Dynamic selective emitter for low infrared signal over wide temperature range based on VO2

Abstract

The infrared signal intensity of objects contains the thermal radiation from objects themselves and the reflected signal from their surface. Here, we theoretically propose the rule of regulating the infrared signal intensity in mid-wave infrared band, which is influenced by both the reflected solar irradiation and the self-emitted radiation. Then we propose a dynamic selective emitter (DSE) operating in the mid-infrared (MIR) band based on vanadium dioxide (VO2) for lowest infrared signal intensity within the low and high temperature ranges. In the dielectric state of VO2, the selective emitter exhibits the broadband selective absorption attributed to the excitation of magnetic polariton resonance, which can effectively reduce the solar irradiation reflection in 3–4.5 μm band (R‾3–4.5 μm = 0.18) and suppress the thermal radiation in 4.5–5 μm and 8–14 μm band (ε‾4.5–5 μm = 0.28, ε‾8–14 μm = 0.02).

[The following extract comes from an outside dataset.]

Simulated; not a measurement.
{"material": "amorphous Y₂O₃ on monolayer WS₂", "family": "amorphous insulators on monolayer channels", "design": {"channel": "WS2", "host": "Y", "guest": null, "share": 0.5, "nitrogen": 0}, "what": "band alignment of amorphous Y₂O₃ and monolayer WS₂, as the mean of 16 stacks", "method": "A stack is periodic, with one perfect trigonal prismatic sheet of 12 formula units between the two faces of a film of the insulator. The film was melted and quenched alone by the learned potential PET-MAD, with every mass set to 25 u, and four hydrogens on each face, which extra anions balance (two H₂O in an oxide). Restraints kept it within 21 Å, the anions apart, and each hydrogen on an anion near its face. That potential, with D3's dispersion, laid the sheet on the film and set the stack's height. Then r²SCAN+rVV10 relaxed its atoms for up to about eight steps at Γ, and r²SCAN at one other k-point lined up the sheet and the film's middle by the potentials at their atoms. The insulator's edges are medians over 6 cells of the glass alone, which PET-MAD quenched and r²SCAN relaxed. They are from PBE0 with 1/ε∞ of exact exchange, in one snapshot of PET-MAD's zero-point and 300 K vibrations. The sheet is cut from the 2H crystal, as r²SCAN+rVV10 relaxes that. Its edges are the free sheet's in HSE06, each moved as spin–orbit coupling moves r²SCAN's. The code is our DFT code, but for the crystal, the spin–orbit shifts and the glass's ε∞, which are VASP's. The optical permittivity is from r²SCAN in VASP.", "check_against_measurements": {"summary": "This method failed its check, against 20 barriers for holes by photoemission on MoS₂ and WS₂ of one or more layers. A change of insulator was 1.31 eV off (root mean square), where 0.5 was allowed and predicting no change gives 1.28. The values were 1.0 eV off, and the worst, one each of TiO₂ and ZnO, 2.5 eV. Three changes of channel on silica were 0.95 eV off, against 0.57. Six conduction edges by internal photoemission were from 0.4 eV too low to 1.4 eV too high. These figures are from before hydrogen was tethered to the anions in the melt. The channel's gap, which the barrier for electrons subtracts, is unchecked, as are the density, the permittivity and the bonds.", "properties": {}}, "caveats": ["The barriers rest on the dipoles of the film's faces, which the potential and the assumed amount of hydrogen set, and the standard errors leave that out. The potential feels no long-range field, and nothing keeps a film unpolarised. So a stack's barriers are for the film's middle, between faces whose own can differ by 2 eV. An insulator that is grown on a sheet may meet it quite differently, and its screening of the sheet's gap isn't included.", "A stack has a gap if r²SCAN gives it over 0.3 eV at its one k-point. The others are averaged in, and the mean is unsound if they are the majority.", "By our own rule, a cell is partly crystallised if its cations' strongest Bragg peak is over half a perfect crystal's. Glassy ones have 0.15 to 0.4 of it, and some lie between.", "The hybrid's gaps of these glasses can miss those of real films by about 2 eV either way. Silica's is 9.9 eV against a measured 8.9 (Afanas'ev and Stesmans, 2000).", "The quick quench leaves defects in some films, such as molecules of water, or silicon with under four anions."], "caution": "Some of these results are doubtful; see the notes after them.", "against_photoemission": "In this design's mean, the barrier for holes is 1.70 eV below one group's measured value.", "percent_of_stacks_with_a_gap": 100.0, "channel_gap_ev": 2.09, "values": {"electron_barrier_ev": 3.091, "hole_barrier_ev": null, "insulator_gap_ev": 5.464, "density_g_cm3": 4.997, "optical_permittivity": 3.81}, "standard_errors_of_sampling": {"electron_barrier_ev": 0.09, "hole_barrier_ev": 0.073, "insulator_gap_ev": 0.091, "density_g_cm3": 0.03, "optical_permittivity": 0.018}, "standard_deviation_between_stacks_ev": 0.261, "with_the_glass_edges_from": {"r2scan": {"electron_barrier_ev": 2.427, "hole_barrier_ev": null}, "hse06": {"electron_barrier_ev": 2.698, "hole_barrier_ev": null}, "dielectric_dependent_pbe0_at_rest": {"electron_barrier_ev": 3.076, "hole_barrier_ev": null}}, "partly_crystallised_but_counted_with_the_rest": {"stacks": "9 of 16", "cells_of_the_glass": "3 of 6"}, "estimate_for_four_sheets": {"how": "No such stack was calculated. Four free sheets' edges are placed by the potentials at their outermost sheet's atoms, in the monolayer's line-up. They are from a 6×6 k-mesh, which can widen the gap by about 0.1 eV.", "electron_barrier_ev": 3.126, "hole_barrier_ev": null, "channel_gap_ev": 1.674}, "definitions": "The barrier for holes is the channel's valence edge less the insulator's, and that for electrons is the insulator's conduction edge less the channel's. By our own rule, the glass's valence edge passes over one filled level for every 20 anions, which in oxides usually puts it 0.2 to 0.7 eV under the highest, and with nitrogen can put it further. Its conduction edge passes over up to as many empty levels that are spread over fewer than ten atoms.", "notes_on_the_results": {"caveats": ["Half or more of this design's stacks partly crystallised, so its mean barriers aren't those of a wholly amorphous insulator."], "why_null": "The main method's barriers for holes are left null, as their mean misses the measurements on this pair by over 1 eV. So are any other method's that miss by as much, and any estimate that is made from them. Those for electrons share the same line-up and weren't compared, so they're doubtful too."}, "run_times": ["r²SCAN and HSE06 on the channel in our DFT code, 2 runs (3 to 12 atoms): 22 to 28 s each on 16 vCPUs (AMD EPYC, Intel Xeon).", "melt, quench and vibrations of the glass with PET-MAD, 6 runs (100 atoms): 794 to 1,457 s each on 4 vCPUs (AMD EPYC, Intel Xeon).", "r²SCAN relaxation of the glass in our DFT code, 6 runs (100 atoms): 71 to 793 s each on 16 vCPUs (AMD EPYC, Intel Xeon).", "levels of the glass in our DFT code, once with HSE06 and twice with dielectric-dependent PBE0, 6 runs (100 atoms): 268 to 374 s each on 16 vCPUs (AMD EPYC, Intel Xeon).", "melt and quench of the film with PET-MAD, 16 runs (122 atoms): 1,244 to 1,571 s each on 4 vCPUs (AMD EPYC).", "relaxation of the sheet on the film with PET-MAD and D3, 16 runs (158 atoms): 348 to 735 s each on 4 vCPUs (AMD EPYC).", "r²SCAN+rVV10 relaxation of the stack in our DFT code, 16 runs (158 atoms): 58 to 243 s each on 16 vCPUs (AMD EPYC, Intel Xeon)."]}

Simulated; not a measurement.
{"formula": "Mo2C", "space_group": "P-31m", "property": "dilute substitutional solute", "of": {"solute": "O", "on_the_site_of": "C"}, "method": {"name": "r²SCAN supercell, relaxed in a fixed cell and corrected for its strain", "program": "dft", "known_error": "In pure non-magnetic metals, plain r²SCAN missed 22 measured heats of solution by 0.13 eV on average and up to 0.5, 32 changes of volume by 0.6 Å³ and up to 3.8, with transition metals' the worst, and 18 bindings with a vacancy by 0.07 eV and up to 0.2, and all three heats at saturation were 0.3 to 0.7 eV too high; no compound was checked."}, "notes": ["One atom of O took the place of one of C in a supercell of 72 atoms that repeats every 9.5 Å, and the atoms were relaxed in the fixed cell. Each of two unlike sites was calculated.", "An element's sites are numbered in the order in which the structure lists them."], "structure": {"cell": {"a": 5.214, "c": 4.756}, "sites": [["Mo", "6k", 0.3333, 0, 0.2485], ["C", "1a", 0, 0, 0], ["C", "2d", "1/3", "2/3", 0.5]], "relaxed_in": "r²SCAN", "starting_structure": "a calculated one from the Open Quantum Materials Database"}, "values": {"replaces": "C", "site": ["C", "2d", "1/3", "2/3", 0.5], "heat_of_solution_from_its_element_eV": -1.46, "chemical_potential_of_the_replaced_atom_for_that_heat_from_its_element_eV": -0.34, "heat_of_solution_at_saturation_eV": 1.71, "change_of_volume_Å3_per_solute_atom": 0.9}, "ground_state": {"method": "r²SCAN", "program": "dft", "energy_above_hull_meV_per_atom": 19, "magnetic_order": "none"}, "notes_on_the_results": {"notes": ["Its heat of solution on C2 is −1.46 eV, counted from O₂ molecules, so dissolving it gives off heat. That is for the growth of the host that favours the solute most, with a chemical potential, counted from the element at 0 K, of −0.34 eV for C, in equilibrium with elemental Mo. The heat would be −1.45 eV on C1. At saturation the heat on C2 is 1.71 eV, with chemical potentials, counted from the elements at 0 K, of −3.16 eV for O and −0.34 eV for C, in equilibrium with elemental Mo and solid MoO₂ from the Materials Project. The higher the heat at saturation, the less dissolves there. The other elements' sites weren't calculated, and may be cheaper.", "With the O on C2, relaxing moves the nearest atoms: 6 Mo by 0.05 Å outwards. The O stays on the site, and as nearest neighbours has 6 Mo at 2.16 Å. By the cell's stress and the host's bulk modulus, each atom of O would swell the crystal by 0.9 Å³, or 7% of a mean atom's volume. This state has no moments, and no run started with one on the solute.", "On C1 the O would change the volume by +0.2 Å³, and has 6 Mo at 2.14 Å.", "No site between the atoms was calculated. Each cell was relaxed again after the O had been pushed 0.3 Å off its place, so that no symmetry could hold it. That gained no more than 0.02 eV. A lower form may still have been missed. Zero-point motion and the entropy of vibrations are left out.", "The remaining notes are on the crystal's structure and ground state.", "The crystal lies 19 meV per atom above another structure of this formula, one from the Materials Project in space group Pbcn."]}, "run_times": {"this_property": ["Choice of a supercell: 2 s on 16 vCPUs (AMD EPYC).", "r²SCAN single point, 2 runs (9 atoms, 1,536 k-points): 3 s each on one H100 GPU.", "r²SCAN single point, 3 runs: from 9 s (9 atoms, 1,536 k-points) to 2.1 min (72 atoms, 192 k-points) on 16 vCPUs, summing to 3.4 min.", "r²SCAN single point, 2 runs (72 atoms, 3×3×3 k-mesh, spin-polarised): 1.9 to 3.1 min each on 4 vCPUs.", "r²SCAN relaxation in a fixed cell (72 atoms, 3×3×3 k-mesh, 6 steps): 4 s on one H100 GPU.", "r²SCAN relaxation in a fixed cell, 2 runs (72 atoms, 3×3×3 k-mesh, 5 steps): 67 to 91 s each on 4 vCPUs (AMD EPYC 9R45).", "r²SCAN relaxation in a fixed cell, 3 runs (72 atoms, 3×3×3 k-mesh): from 2.5 min (6 steps) to 4.2 min (8 steps) on 16 vCPUs, summing to 9.2 min.", "Together these used 3.9 vCPU-hours and 9 s of an H100.", "Its runs, timed or not, include those on the perfect crystal, but not any shared ones behind its elements' energies and its competing phases."]}}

In the metallic state of VO2, the resonance absorption disappears and the structure exhibits broadband low emissivity in the mid-wave infrared (MWIR) and long-wave infrared (LWIR) bands (ε‾3–5 μm = 0.28, ε‾8–14 μm = 0.21) for suppression of the thermal radiation. This work highlights the impact of solar irradiation on MWIR camouflage and offers new possibilities for solar and infrared spectral regulation.